Leah Bradley, CEO of the Central Massachusetts Housing Alliance, told Driscoll she also believed that families actually in the system should be consulted in the process.
Democrat Sen. Robyn Kennedy, chair of the Committee on Children, Families and Persons with Disabilities, was critical of restrictions on the family shelter system. Kennedy said as the commission reimagines the shelter system, she encourages members to “be willing to think very differently about how we approach this whole model of delivering all the services, not just EA.” This includes other housing services like HomeBASE, Residential Assistance for Families in Transition, the rental voucher program — and to think of all of them as linked together, she said.
“They actually, again, not only are better for families, but they actually save the commonwealth money in the long run versus trying to limit access,” she said.
However, while the progressive senator from Worcester was encouraging a more holistic framework, a Republican representative on the commission was pushing for members to use their power to reexamine who, exactly, the right to shelter applies to.
For years, Republicans have argued the 1983 law that created Massachusetts’ right to shelter was only intended for long-term residents — not recent immigrants, some of whom come to Massachusetts because they’ve heard of its expansive social services.
“We need to do a dramatic change, and in that right-to-shelter law in making sure that we are taking care of those folks who have been in Massachusetts for a long period of time, and have to reexamine people who come from out of the state — from wherever out of the state, Tennessee or coming across the border in Texas — that when they’re coming here, what they’re eligible for on day one probably has to be reexamined,” Rep. Paul Frost said.
Frost said he was worried about migrant or short-term families leaving shelters and competing with Massachusetts residents for stable housing or state-run services.
“I understand what you’re asking us, and I think we welcome that conversation with everybody here and others,” Driscoll said.
Ruthzee Louijeune, president of the Boston City Council, spoke at the rally on Monday. Prior to speaking, she told State House News Service that she hopes the commission will focus on finding “a more humane policy.”
“People do not want to be in shelters.
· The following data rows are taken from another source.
Relaxed point defects in NbCu3Se4 (P-43m)

Each is one defect in a periodic cell, named by the atoms that it adds and removes. Nearby atoms may have rearranged, and its site needn't be the most stable one. Unless it was free, the lattice is the bulk crystal's, which may come from another functional.

One interstitial H atom (Cu18HNb6Se24, charge +1), loosely relaxed in r2SCAN+rVV10:
49
Lattice="-5.6115 -5.6115 5.6115 -5.6115 5.6115 5.6115 -5.6115 0 -11.223" pbc="T T T"
Cu -5.624 -0.097 -8.396
Se -7.032 1.386 -7.052
Cu -8.42 -0.024 -5.616
Nb -5.623 -0.025 -5.601
Cu -2.826 -0.003 -5.609
Cu -11.244 2.799 -5.589
Se -7.052 -1.44 -4.188
Se -9.802 1.406 -4.198
Se -4.212 1.405 -4.19
Se -9.939 -4.076 -4.064
Cu -11.206 -0.041 -2.821
Cu -5.643 -0.006 -2.805
Se -12.636 1.398 -1.462
Se -7.052 -4.197 -1.417
Se -9.794 -1.424 -1.419
Se -4.212 -1.421 -1.428
Se -7.047 1.422 -1.417
Se -9.805 4.157 -1.406
Cu -13.987 -0.092 -0.1
Cu -11.223 -2.827 -0.026
Cu -5.62 -2.809 0.014
Nb -11.222 -0.017 -0.001
Cu -8.432 0.007 0.002
Nb -5.631 -0.003 0.001
Cu -2.829 -0.006 -0.016
Nb -0.049 0.001 0.003
Cu -11.242 2.78 0.005
Cu -5.61 2.803 0.008
H -14.075 1.127 1.08
Se -12.659 -1.457 1.405
Se -7.051 -1.417 1.424
Se -1.45 -1.427 1.409
Se -9.823 1.4 1.43
Se -4.195 1.414 1.417
Se -7.045 4.192 1.425
Cu -11.262 -0.013 2.801
Cu -5.629 0.006 2.796
Se -7.054 -4.205 4.179
Se -9.821 -1.42 4.177
Se -4.196 -1.41 4.159
Se -7.042 1.423 4.187
Se -4.247 4.199 4.195
Cu -5.625 -2.791 5.532
Nb -11.239 -0.008 5.608
Cu -8.43 -0.009 5.59
Nb -5.62 0.002 5.598
Se -7.034 -1.437 7.006
Se -9.804 1.41 7.024
Cu -11.239 0.015 8.407

One interstitial H atom (Cu18HNb6Se24, charge -1), loosely relaxed in r2SCAN+rVV10:
49
Lattice="-5.6115 -5.6115 5.6115 -5.6115 5.6115 5.6115 -5.6115 0 -11.223" pbc="T T T"
Cu -5.581 0.029 -8.439
Se -9.793 -1.413 -7.029
Se -7.02 1.422 -7.037
Cu -11.178 -2.818 -5.593
Nb -11.217 -0.005 -5.599
Cu -8.405 0.01 -5.607
Nb -5.605 0.001 -5.616
Se -9.729 -4.262 -4.266
Se -12.611 -1.425 -4.171
Se -7.019 -1.411 -4.194
Se -9.793 1.444 -4.213
Cu -5.63 0.016 -2.802
Cu -11.208 0.071 -2.81
Se -12.621 1.593 -1.48
Se -7.009 -4.166 -1.433
Se -9.795 -1.399 -1.424
Se -4.209 -1.395 -1.404
Se -7.059 1.421 -1.402
Se -9.787 4.222 -1.439
H -12.616 -1.04 -1.021
Cu -14.059 -0.211 -0.209
Cu -8.42 -5.57 -0.049
Cu -11.244 -2.802 0.038
Cu -5.614 -2.799 0.023
Nb -11.372 -0.047 -0.048
Cu -8.512 0.025 0.034
Nb -5.649 0.006 0.015
Cu -2.824 0.023 0.009
Cu -11.174 2.778 -0.014
Cu -5.619 2.812 0.013
Se -9.796 -4.194 1.425
Se -7.059 -1.416 1.429
Se -1.43 -1.395 1.428
Se -4.215 1.42 1.438
Se -7.077 4.209 1.385
Se -9.777 1.478 1.467
Se -12.64 -1.454 1.594
Cu -11.184 0.024 2.764
Cu -5.627 -0.021 2.815
Se -4.328 4.124 4.093
Se -7.048 -4.164 4.212
Se -9.801 -1.418 4.207
Se -7.062 1.382 4.206
Nb -11.23 0.008 5.601
Cu -8.421 -0.041 5.639
Cu -5.67 2.795 5.618
Nb -5.615 5.597 5.587
Se -9.815 1.407 7.047
Cu -11.321 0.02 8.394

They want to find solutions,” she said. “We are a country of immigrants, we’ve had this shelter law on the books, and it’s been one that’s protected young kids and families, and no one can be happy with what they see when we see young kids sleeping outdoors when they should be at school or out of harm’s way.”
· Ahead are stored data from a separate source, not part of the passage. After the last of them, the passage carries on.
Relaxed surfaces of Tb2PbO (P4/nmm)

Miller indices refer to the conventional cell with roughly a = 4.5 Å, c = 8.9 Å. A slab's termination, or an adsorbate's site, needn't be the most stable one. Unless it was free, the lattice is the bulk crystal's, which may come from another functional.

A (001) slab (2 O, 2 Pb and 4 Tb atoms), relaxed in RPBE:
8
Lattice="4.5973 0 0 0 4.5973 0 0 0 21.3047" pbc="T T F"
Tb 1.149 1.149 7.779
Pb 3.448 3.448 7.806
O 1.149 1.149 9.998
Tb 3.448 1.149 10.652
Tb 1.149 3.448 10.652
O 3.448 3.448 11.306
Pb 1.149 1.149 13.499
Tb 3.448 3.448 13.526

A (001) slab with N added as an adsorbate (1 N, 4 O, 4 Pb and 8 Tb atoms), relaxed in RPBE with the first 10 atoms held:
17
Lattice="4.5973 4.5973 0 -4.5973 4.5973 0 0 0 21.3047" pbc="T T F"
Tb 1.149 1.149 6.529
Tb 1.149 5.747 6.529
Pb -1.149 3.448 6.556
Pb 3.448 3.448 6.556
O 1.149 1.149 8.748
O 1.149 5.747 8.748
Tb -1.149 1.149 9.402
Tb -3.448 3.448 9.402
Tb 1.149 3.448 9.402
Tb -1.149 5.747 9.402
O -1.149 3.464 10.026
O -1.149 8.029 10.026
N -1.14 1.149 11.738
Tb -1.149 3.267 12.272
Tb 3.449 3.629 12.272
Pb -3.195 5.747 12.422
Pb 0.902 5.747 12.413

A (001) slab with N added as an adsorbate (1 N, 4 O, 4 Pb and 8 Tb atoms), relaxed in RPBE with the first 10 atoms held:
17
Lattice="4.5973 4.5973 0 -4.5973 4.5973 0 0 0 21.3047" pbc="T T F"
Tb 1.149 1.149 6.529
Tb 1.149 5.747 6.529
Pb -1.149 3.448 6.556
Pb 3.448 3.448 6.556
O 1.149 1.149 8.748
O 1.149 5.747 8.748
Tb -1.149 1.149 9.402
Tb -3.448 3.448 9.402
Tb 1.149 3.448 9.402
Tb -1.149 5.747 9.402
O -1.144 3.473 10.023
O -1.144 8.021 10.023
N 2.706 5.747 11.538
Tb -1.279 3.125 12.268
Tb 3.319 3.771 12.268
Pb -3.227 5.747 12.317
Pb 0.61 5.747 12.763

Relaxed structures: CdS

In CdS, every Cd atom was replaced by Mg, Zn, Hg or Pb. Each began in the structure of CdS, and the atoms and the lattice relaxed within its symmetry.

ZnS (Fm-3m), unstable to distortion according to a learned potential, relaxed in PBE (CP2K):
{"group": "Fm-3m", "cell": {"a": 5.117}, "sites": [["S", "4b", 0, 0, 0.5], ["Zn", "4a", 0, 0, 0]]}

HgS (Fm-3m), unstable to distortion according to a learned potential, relaxed in PBE (CP2K):
{"group": "Fm-3m", "cell": {"a": 5.585}, "sites": [["Hg", "4a", 0, 0, 0], ["S", "4b", 0, 0, 0.5]]}

HgS (Fm-3m), held on the lattice of CdS, relaxed in PBEsol (VASP):
{"group": "Fm-3m", "cell": {"a": 5.406}, "sites": [["Hg", "4a", 0, 0, 0], ["S", "4b", 0, 0, 0.5]]}

HgS (Fm-3m), held on the lattice of CdS, relaxed in PBE (CP2K):
{"group": "Fm-3m", "cell": {"a": 5.515}, "sites": [["Hg", "4a", 0, 0, 0], ["S", "4b", 0, 0, 0.5]]}

Relaxed crystal structures

Rh2MnGe (Fm-3m), relaxed in r2SCAN+rVV10:
{"group": "Fm-3m", "cell": {"a": 6.016}, "sites": [["Mn", "4a", 0, 0, 0], ["Ge", "4b", 0.5, 0.5, 0.5], ["Rh", "8c", 0.25, 0.25, 0.25]]}

Mn4Rh3Te4 (P-43m), relaxed in r2SCAN+rVV10:
{"group": "P-43m", "cell": {"a": 6.051}, "sites": [["Mn", "4e", 0.2399, 0.2399, 0.2399], ["Te", "4e", 0.7562, 0.7562, 0.7562], ["Rh", "3c", 0, 0.5, 0.5]]}

Mn5Rh4Te4 (P-43m), relaxed in r2SCAN+rVV10:
{"group": "P-43m", "cell": {"a": 6.188}, "sites": [["Mn", "4e", 0.2444, 0.2444, 0.2444], ["Mn", "1b", 0.5, 0.5, 0.5], ["Te", "4e", 0.755, 0.755, 0.755], ["Rh", "3c", 0, 0.5, 0.5], ["Rh", "1a", 0, 0, 0]]}

Mn3Rh3S8 (R-3m), relaxed in r2SCAN+rVV10:
{"group": "R-3m", "cell": {"a": 7.127, "c": 17.038}, "sites": [["Mn", "6c", 0, 0, 0.1222], ["Mn", "3b", 0, 0, 0.5], ["Rh", "9e", 0.5, 0, 0], ["S", "6c", 0, 0, 0.2626], ["S", "18h", 0.1804, -0.1804, 0.0773]]}

MnRh2S4 (Fd-3m), relaxed in r2SCAN+rVV10:
{"group": "Fd-3m", "origin": 2, "cell": {"a": 9.971}, "sites": [["Mn", "8a", 0.125, 0.125, 0.125], ["Rh", "16d", 0.5, 0.5, 0.5], ["S", "32e", 0.2627, 0.2627, 0.2627]]}

Mn2RhS4 (Imma), relaxed in r2SCAN+rVV10:
{"group": "Imma", "cell": {"a": 7.136, "b": 6.935, "c": 10.231}, "sites": [["Mn", "4e", 0, 0.25, 0.3845], ["Mn", "4a", 0, 0, 0], ["Rh", "4d", 0.25, 0.25, 0.75], ["S", "8h", 0, -0.0214, 0.2456], ["S", "8i", 0.2307, 0.25, -0.0187]]}

MnRh3S6 (P21), relaxed in r2SCAN+rVV10:
{"group": "P2_1", "cell": {"a": 6.047, "b": 8.539, "c": 6.179, "beta": 90.34}, "sites": [["Mn", "2a", 0.0018, 0.106, 0.0377], ["Rh", "2a", 0.4976, 0.101, 0.5382], ["Rh", "2a", 0.4954, 0.893, 0.9695], ["Rh", "2a", 0.0006, 0.893, 0.4641], ["S", "2a", 0.1428, 0.1517, 0.4012], ["S", "2a", 0.3637, 0.1534, 0.8939], ["S", "2a", 0.3566, 0.8452, 0.6067], ["S", "2a", 0.1409, 0.8462, 0.1071], ["S", "2a", 0.6944, -0.0008, 0.2544], ["S", "2a", 0.7947, -0.0031, 0.7485]]}

Mn2RhSe4 (Imma), relaxed in r2SCAN+rVV10:
{"group": "Imma", "cell": {"a": 7.294, "b": 7.493, "c": 10.79}, "sites": [["Mn", "4c", 0.25, 0.25, 0.25], ["Mn", "4e", 0, 0.25, 0.6336], ["Rh", "4a", 0, 0, 0], ["Se", "8h", 0, 0.0168, 0.2304], ["Se", "8i", 0.2286, 0.25, 0.0063]]}
Relaxed point defects in LaAsCa4Te4 (I4/m)

Each is one defect in a periodic cell, named by the atoms that it adds and removes. Nearby atoms may have rearranged, and its site needn't be the most stable one. Unless it was free, the lattice is the bulk crystal's, which may come from another functional.

One Te vacancy (As6Ca24La6Te23, net moment 1 μB), relaxed in r2SCAN+rVV10:
59
Lattice="0 -10.0106 0 10.0106 0 0 0 0 18.8217" pbc="T T T"
La 9.977 -10.005 0
Ca 6.066 -7.803 0
Te 9.106 -6.934 0
Ca 2.174 -5.894 0
As 5.022 -5.06 0
Ca 7.848 -4.035 0
Te 0.993 -3.01 0
Ca 4.092 -2.306 0
Te 6.936 -0.934 0
As 0.022 -9.999 3.098
Te 5.934 -8.081 3.099
Ca 9.042 -7.181 3.141
Te 1.954 -5.989 3.109
Te 8.069 -4.043 3.127
Ca 0.969 -2.821 3.14
Te 4.042 -1.923 3.092
Ca 7.193 -0.971 3.143
Ca 2.819 -9.041 3.184
La 5.011 -5.008 3.167
Te 3.053 -9.051 6.275
Ca 5.965 -7.835 6.273
Te 9.037 -6.956 6.264
Ca 2.167 -5.973 6.274
As 4.996 -5.004 6.26
Ca 7.83 -4.038 6.276
Te 0.957 -3.061 6.264
Ca 4.03 -2.176 6.269
Te 6.945 -0.959 6.264
La 10.001 -0.003 6.297
Ca 2.824 -9.044 9.411
Te 5.957 -8.065 9.411
Ca 9.032 -7.18 9.411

Driscoll said in the meeting that one thing the commission is considering is the length of stay policy. The Healey administration began instituting a nine-month limit this spring.
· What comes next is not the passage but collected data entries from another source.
Relaxed structures: BaBi2Te4

In a sheet of BaBi2Te4, every Bi atom was replaced by In or Sb. Each began in the structure of BaBi2Te4, and the atoms and the in-plane lattice relaxed within its symmetry.

A sheet of BaBi2Te4, relaxed in r2SCAN (VASP):
7
Lattice="4.5517 0 0 -2.2758 3.9419 0 0 0 24.6048" pbc="T T F"
Te 0 0 6.431
Bi 2.276 1.314 8.059
Te 0 2.628 10.074
Ba 0 0 12.302
Te 2.276 1.314 14.531
Bi 0 2.628 16.546
Te 0 0 18.174

A sheet of BaBi2Te4, relaxed in LDA (SIESTA):
7
Lattice="4.4529 0 0 -2.2264 3.8563 0 0 0 24.6048" pbc="T T F"
Te 0 0 6.468
Bi 2.226 1.285 8.129
Te 0 2.571 10.125
Ba 0 0 12.302
Te 2.226 1.285 14.48
Bi 0 2.571 16.475
Te 0 0 18.136

A sheet of BaIn2Te4, unstable to distortion according to a learned potential, relaxed in r2SCAN (VASP):
7
Lattice="4.4387 0 0 -2.2193 3.844 0 0 0 24.1161" pbc="T T F"
Te 0 0 6.437
In 2.219 1.281 7.84
Te 0 2.563 9.769
Ba 0 0 12.058
Te 2.219 1.281 14.347
In 0 2.563 16.276
Te 0 0 17.679

A sheet of BaIn2Te4, unstable to distortion according to a learned potential, relaxed in PBEsol (GPAW):
7
Lattice="4.3742 0 0 -2.1871 3.7882 0 0 0 24.1161" pbc="T T F"
Te 0 0 6.477
In 2.187 1.263 7.889
Te 0 2.525 9.78
Ba 0 0 12.058
Te 2.187 1.263 14.336
In 0 2.525 16.227
Te 0 0 17.639

A sheet of BaIn2Te4, unstable to distortion according to a learned potential, relaxed in LDA (SIESTA):
7
Lattice="4.3504 0 0 -2.1752 3.7675 0 0 0 24.1161" pbc="T T F"
Te 0 0 6.504
In 2.175 1.256 7.924
Te 0 2.512 9.818
Ba 0 0 12.058
Te 2.175 1.256 14.298
In 0 2.512 16.192
Te 0 0 17.612

A sheet of BaSb2Te4, relaxed in r2SCAN (VASP):
7
Lattice="4.4572 0 0 -2.2286 3.86 0 0 0 24.0201" pbc="T T F"
Te 0 0 6.17
Sb 2.229 1.287 7.774
Te 0 2.573 9.729
Ba 0 0 12.01
Te 2.229 1.287 14.291
Sb 0 2.573 16.246
Te 0 0 17.851

A sheet of BaSb2Te4, relaxed in LDA (SIESTA):
7
Lattice="4.3668 0 0 -2.1834 3.7818 0 0 0 24.0201" pbc="T T F"
Te 0 0 6.199
Sb 2.183 1.261 7.835
Te 0 2.521 9.781
Ba 0 0 12.01
Te 2.183 1.261 14.239
Sb 0 2.521 16.185
Te 0 0 17.822

A sheet of BaIn2Te4, held on the lattice of BaBi2Te4, relaxed in r2SCAN (VASP):
7
Lattice="4.5518 0 0 -2.2759 3.942 0 0 0 24.6048" pbc="T T F"
Te 0 0 6.801
In 2.276 1.314 8.156
Te 0 2.628 10.064
Ba 0 0 12.302
Te 2.276 1.314 14.54
In 0 2.628 16.449
Te 0 0 17.804

A sheet of BaIn2Te4, held on the lattice of BaBi2Te4, relaxed in PBEsol (GPAW):
7
Lattice="4.4813 0 0 -2.2406 3.8809 0 0 0 24.6048" pbc="T T F"
Te 0 0 6.846
In 2.241 1.294 8.209
Te 0 2.587 10.076
Ba 0 0 12.302
Te 2.241 1.294 14.529
In 0 2.587 16.396
Te 0 0 17.759

A sheet of BaIn2Te4, held on the lattice of BaBi2Te4, relaxed in LDA (SIESTA):
7
Lattice="4.4529 0 0 -2.2264 3.8563 0 0 0 24.6048" pbc="T T F"
Te 0 0 6.867
In 2.226 1.285 8.241
Te 0 2.571 10.114
Ba 0 0 12.302
Te 2.226 1.285 14.491
In 0 2.571 16.364
Te 0 0 17.738
Relaxed structures: Zr2Fe3Ge

A uniaxial stress strained Zr2Fe3Ge along [0001]. Positive strain is tensile. Indices refer to the conventional cell of the ordered crystal (P63/mmc). The atoms and the rest of the lattice relaxed, so that the only stress is the imposed one.

Zr2Fe3Ge (P63/mmc), +1% uniaxial strain along [0001], spin-polarized, relaxed in PBE (Quantum ESPRESSO):
{"group": "P6_3/mmc", "cell": {"a": 5.003, "c": 8.274}, "sites": [["Fe", "6h", 0.1725, 0.3449, 0.75], ["Ge", "2a", 0, 0, 0], ["Zr", "4f", "1/3", "2/3", 0.0662]]}

Zr2Fe3Ge (P63/mmc), +2% uniaxial strain along [0001], spin-polarized, relaxed in PBE (Quantum ESPRESSO):
{"group": "P6_3/mmc", "cell": {"a": 4.993, "c": 8.355}, "sites": [["Fe", "6h", 0.1722, 0.3444, 0.75], ["Ge", "2a", 0, 0, 0], ["Zr", "4f", "1/3", "2/3", 0.0668]]}

Zr2Fe3Ge (P63/mmc), +3% uniaxial strain along [0001], spin-polarized, relaxed in PBE (Quantum ESPRESSO):
{"group": "P6_3/mmc", "cell": {"a": 4.984, "c": 8.437}, "sites": [["Fe", "6h", 0.1719, 0.3439, 0.75], ["Ge", "2a", 0, 0, 0], ["Zr", "4f", "1/3", "2/3", 0.0675]]}

Zr2Fe3Ge (P63/mmc), +3% uniaxial strain along [0001], other dimensions held, spin-polarized, relaxed in PBE (Quantum ESPRESSO):
{"group": "P6_3/mmc", "cell": {"a": 5.013, "c": 8.437}, "sites": [["Fe", "6h", 0.1722, 0.3443, 0.75], ["Ge", "2a", 0, 0, 0], ["Zr", "4f", "1/3", "2/3", 0.0671]]}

“It isn’t going to be a one-size-fits-all system. Length-of-stay policies — how is our length-of-stay policy helping or hurting families that might find themselves in EA shelter?” she said.
Andrea Park of Massachusetts Law Reform Institute, an advocate who has been working to organize against shelter restrictions, said she appreciates the sentiment around fitting specific families’ needs, but that it strikes less true when the administration is simultaneously instituting restrictions.
“The intensive case management is something that people who have been in shelter for a long time have needed for years, and that is where we should be focused on,” she said. “I appreciate the concern about a one-size-fits-all approach, but I worry we’re not all trying to address the same issues. As Sen. Kennedy said, putting restrictions on access is not the way to get people into sustainable housing.”